• Task:
Answer these questions from the Prefect thread below.
1. Which serializer were users previously using with the FilePackager?
2. According to anna-geller, where can users add custom files that shouldn't be uploaded?
3. What does samdyzon consider the actual issue, rather than storage costs?

• Passage:

Start of Block

PrefectHQ / prefect

Prefect is a workflow orchestration framework for building resilient data pipelines in Python.
https://prefect.io
Apache License 2.0
15.78k stars 1.54k forks source link

Support compression in flow storage #6167

Open kaliserichmond opened 2 years ago

kaliserichmond commented 2 years ago

Prefect Version

2.x

Describe the proposed behavior

With the new deployment.yaml, users previously were using the FilePackager with the pickle serializer because they are worried about large s3 costs. Extending support for compression formats like .zip or tarballs would be a good replacement for this functionality.

Describe the current behavior

Currently the deployment build CLI command auto-uploads individual files using file system blocks, and submitted runs use the same block to download these raw files. For certain deployments, there can be large quantities and sizes of files that are necessary to storage alongside the flow, and so having a way to compress the full directory before uploading and decompress when downloading would save users on storage costs.

Example Use

No response

Additional context

No response

gaby commented 2 years ago

👍🏻 for adding this and zstd support.

anna-geller commented 2 years ago

I fully understand the problem that a single zip file might be easier to manage in certain scenarios. However, I don't fully understand the argument for this being storage costs. The project is supposed to contain only flow code and optionally also custom dependencies. If the users have some custom files that shouldn't be uploaded, they can add those to .prefectignore starting in the next release

@kaliserichmond Not sure which users problems other than storage costs motivated this feature request but I believe that .prefectignore already solves it in a really flexible and simple way

cc @cicdw looping you in for feedback

samdyzon commented 2 years ago

Unfortunately, the .prefectignore functionality doesnt really solve the problem for us, and I reckon there are others who may have the same problem as us. I think the argument of storage costs isn't a massive problem, but actually its an issue of orchestration. If we have many flows in a project that we want to deploy, the current design requires one of two options:

  1. You deploy all flows to a single storage block and overwrite all files in the storage, regardless of which flow you actually made changes to.
  2. You deploy each flow to their own separate storage block.

We have several environments to deploy our flows to, and we want to deploy a flow in isolation - IE: when we make changes to flow A (and maybe a shared dependency), the code for flow B is unaffected. Ideally we could also roll-back to a previous version of flow A (again, without affecting the code for flow B). These requirements eliminate option (1) because we can introduce changes to the storage that may affect several flows in one deployment.

End of Block

• Extracted material:
Start of Block

DFT results

[HSE06 hybrid DFT] Ca2LaAu2 in P4/mbm, (101) surface, 7.6 Å film: work function = 2.89 eV
[r2SCAN meta-GGA] (10-10) La2Zn6Ge3 surface in P-62m, #189, film thickness 13.2 Å: work function = 3.16 eV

formula, space group, case, theory, ratio of the best axis's peak power factor with holes at 600 K by AMSET to the worst axis's at that doping, peak figure of merit with holes at 600 K for an assumed lattice, holes' deformation potential [eV], "electronic permittivity, as AMSET was given it"
BiSr4NTe, I4mm, "temperature: 600, carriers: holes, doping: 19", r2SCAN, 2.8, 0.16, 1.6, 7.2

Calculated properties

r2SCAN meta-GGA gives Ba2BiVO6 [#36] a magnetic moment of 0.00 μB per atom.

Simulation summary

| Formula | Symmetry | Case | Theory | Remark | Result | observed |
|---|---|---|---|---|---|---|
| cubic PdCuGa2 | Fm-3m | - | RPA@r2SCAN | - | energy of formation -0.3 eV per atom | - |
| tetragonal CdNi2Ga | P4/mmm | lattice fixed to that of MgNi2Ga | PBEsol | - | resistivity from phonons at 300 K (in the basal plane) 7.708 μΩ cm; resistivity from phonons at 300 K (along c) 10.00 μΩ cm; electron-phonon coupling constant λ 0.320; electrons' mean free path at 300 K 11.37 nm | - |
| triclinic InSb2S | P-1 | - | PBEsol | without LO-TO splitting | top optical phonon 245 cm⁻¹ | - |
| B5N2P2As | I-4m2 | at 5 GPa | GFN1-xTB (tight binding) | - | volume 10 Å³ per atom | - |
| rhombohedral ordered Mg0.5Zn0.5SnO3 | R3 | - | MACE-MPA-0 (machine-learned potential) | without LO-TO splitting | top optical phonon 596 cm⁻¹ | - |
| zinc-blende CdSe | F-43m | +1.5% uniaxial strain along [111] | Stillinger-Weber (force field) | - | energy relative to the unstrained cell 1.693 meV/atom; uniaxial stress, positive in tension 1.309 GPa | - |
| cubic Sr2AuP | Fm-3m | - | r2SCAN+D3(BJ) | - | energy of formation -1.1 eV per atom | - |
| tetragonal CuHg2AlS4 | I-42m | - | OFR2 | - | computed smallest direct gap 0.356 eV | - |
| SrMgZn2 | R-3m | - | r2SCAN | - | energy of formation -0.2 eV per atom | - |
| hexagonal ScZrSnN | P-6m2 | - | r2SCAN | - | resistivity at 300 K 27 μΩ cm | - |
| hexagonal ZnWN2 | P6_3/mmc | -2.25% isotropic strain within the (10-10) plane | MN12-SX | - | computed band gap 1.2 eV | - |
| Sc3Cu2Zn3 | P-62m | - | r2SCAN | - | energy of formation -0.3 eV per atom | - |
| YNi4Cu | F-43m | - | HSE06 | - | computed band gap 0.0 eV | - |
| tetragonal In2AlNSb2 | I-4m2 | - | HSE06 | without LO-TO splitting | top optical phonon 379 cm⁻¹ | - |
| tetragonal BeCdO2 | I-42d | -1% [100] uniaxial strain | PBEsol | - | energy relative to the unstrained cell 0.439 meV/atom; uniaxial stress, positive in tension -1.303 GPa | - |
| monoclinic SnPbMg2SeTe3 | Pm | - | r2SCAN+rVV10 | - | hole mass (harmonic mean over directions) 0.573 m_e | - |
| orthorhombic YCuSnSe3 | Ama2 | - | r2SCAN | - | mean electronic relative permittivity 9.290; long-wavelength refractive index (mean over directions) 3.048 | - |
| trigonal SrMg5P4 | P-3m1 | - | TPSS | - | computed band gap 1.3 eV | - |
| wurtzite cadmium(II) sulfide | - | +1.5% uniaxial deformation along [1-100], cell otherwise fixed | HSE06 | - | computed band gap 1.9 eV | unstrained CdS (wurtzite, P63mc): band gap 2.5 eV |
| orthorhombic ordered Zr2Si0.5Ge0.5 | Imma | - | PET-OMat-S (machine-learned potential) | without LO-TO splitting | top optical phonon 310 cm⁻¹ | - |
| rhombohedral ordered Ga0.6Al0.4P0.8Sb0.2 | R3m | - | HSE06 | - | volume 22 Å³ per atom | - |
| hexagonal InGaO3 | - | - | HSE06+BSE | - | refractive index at 589 nm with excitons 2.112 | - |
| monoclinic BiSbTi4O11 | Cm | - | DD-RSH-CAM+SOC | - | computed band gap 3.8 eV | - |
| ScPt2In | P63/mmc | - | PET-OMat-S (machine-learned potential) | - | elastic constant C44 19.22 GPa; Poisson's ratio (Hill average) 0.394; longitudinal speed of sound in a polycrystal 3.828 km/s; transverse speed of sound in a polycrystal 1.599 km/s; elastic Debye temperature 201.2 K | - |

Calculations on Y4In2O (#139) with r2SCAN yield a product of resistivity and electron mean free path along the least favourable axis of 93.5 ×10⁻¹⁶ Ω m².
With r2SCAN, we obtain for Hf2CoZn (#123) a product of resistivity and electron mean free path along the least favourable axis of 19.7 ×10⁻¹⁶ Ω m².
Calculations on Mn3Rh (#71) with r2SCAN yield a product of resistivity and electron mean free path along the least favourable axis of 33.0 ×10⁻¹⁶ Ω m².
With r2SCAN, we obtain for Ta3Nb2W4 (#12) a product of resistivity and electron mean free path along the least favourable axis of 10.1 ×10⁻¹⁶ Ω m².
With r2SCAN+rVV10, we obtain for Bi10Se3 (#166) a product of resistivity and electron mean free path along the least favourable axis of 243 ×10⁻¹⁶ Ω m².
With r2SCAN, we obtain for La2CoAuN (#123) a product of resistivity and electron mean free path along the least favourable axis of 22.8 ×10⁻¹⁶ Ω m².
Calculations on Ca4ScZn5 (#123) with r2SCAN yield a product of resistivity and electron mean free path along the least favourable axis of 15.3 ×10⁻¹⁶ Ω m².
With r2SCAN+U, we obtain for BaLa2Mn3O9 (#165) a product of resistivity and electron mean free path along the least favourable axis of 76.1 ×10⁻¹⁶ Ω m² and a spin polarisation of the current of 100 %.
First-principles data

PET-MAD-S 1.6 (machine-learned potential) run on RbNa2VO4 (I-42m) finished: lowest optical-branch frequency at the BZ center (negative for an imaginary mode) = 112.5 1/cm
HSE06 hybrid DFT run on Nb2Mg (I4/mmm) finished: lowest optical-branch frequency at the BZ center (negative for an imaginary mode) = 183.3 1/cm
SevenNet-l3i5+D3(BJ) (machine-learned potential) run on In2CF2 (R-3m) finished: lowest optical-branch frequency at the BZ center (negative for an imaginary mode) = 84.90 1/cm
r2SCAN meta-GGA run on Ti3Ru4Zn (R-3m) finished: lowest optical-branch frequency at the BZ center (negative for an imaginary mode) = 139.5 1/cm
PET-OMat-S (machine-learned potential) run on CaLaGaPb (Amm2) finished: lowest optical-branch frequency at the BZ center (negative for an imaginary mode) = 59.84 1/cm
GGA-PBEsol run on ScPt2Zn (P4/mmm) finished: lowest optical-branch frequency at the BZ center (negative for an imaginary mode) = 101.6 1/cm
SOGGA run on RuNiPtIn (F-43m) finished: lowest optical-branch frequency at the BZ center (negative for an imaginary mode) = 116.6 1/cm
PET-OMat-S (machine-learned potential) run on Nb5Cu2 (I4/mmm) finished: lowest optical-branch frequency at the BZ center (negative for an imaginary mode) = 51.74 1/cm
DFT results

* NaCeCdCl6 (P-31c): r2SCAN+U spin splitting between the valence band edges 1.97 eV, opposite-spin conduction band edge above the CBM 0.75 eV
* kosmochlor (NaCrSi2O6): r2SCAN+U spin splitting between the valence band edges 1.06 eV, opposite-spin conduction band edge above the CBM 0.86 eV
* SrIrF6 (C2/m, No. 12): r2SCAN spin splitting between the valence band edges 0.25 eV, opposite-spin conduction band edge above the CBM 2.47 eV
* FeV3(PO4)6 (R3, No. 146): r2SCAN+U spin splitting between the valence band edges 0.10 eV, opposite-spin conduction band edge above the CBM 0.03 eV
* CeVSbO6 (P-31c): r2SCAN+U spin splitting between the valence band edges 2.14 eV, opposite-spin conduction band edge above the CBM 0.28 eV
* Fr2NaEuF6 (Fm-3m, No. 225): r2SCAN spin splitting between the valence band edges 1.72 eV, opposite-spin conduction band edge above the CBM 3.75 eV
* Mn3(PO4)2 (P21/c, No. 14): r2SCAN+U spin splitting between the valence band edges 0.28 eV, opposite-spin conduction band edge above the CBM 0.31 eV
* Ba3V2S7 (P63, No. 173): r2SCAN+rVV10 spin splitting between the valence band edges 0.76 eV, opposite-spin conduction band edge above the CBM 0.27 eV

End of Block

• Solution for this problem:
1. They were using the pickle serializer.
2. They can add them to .prefectignore, starting in the next release.
3. For samdyzon, the actual issue is orchestration.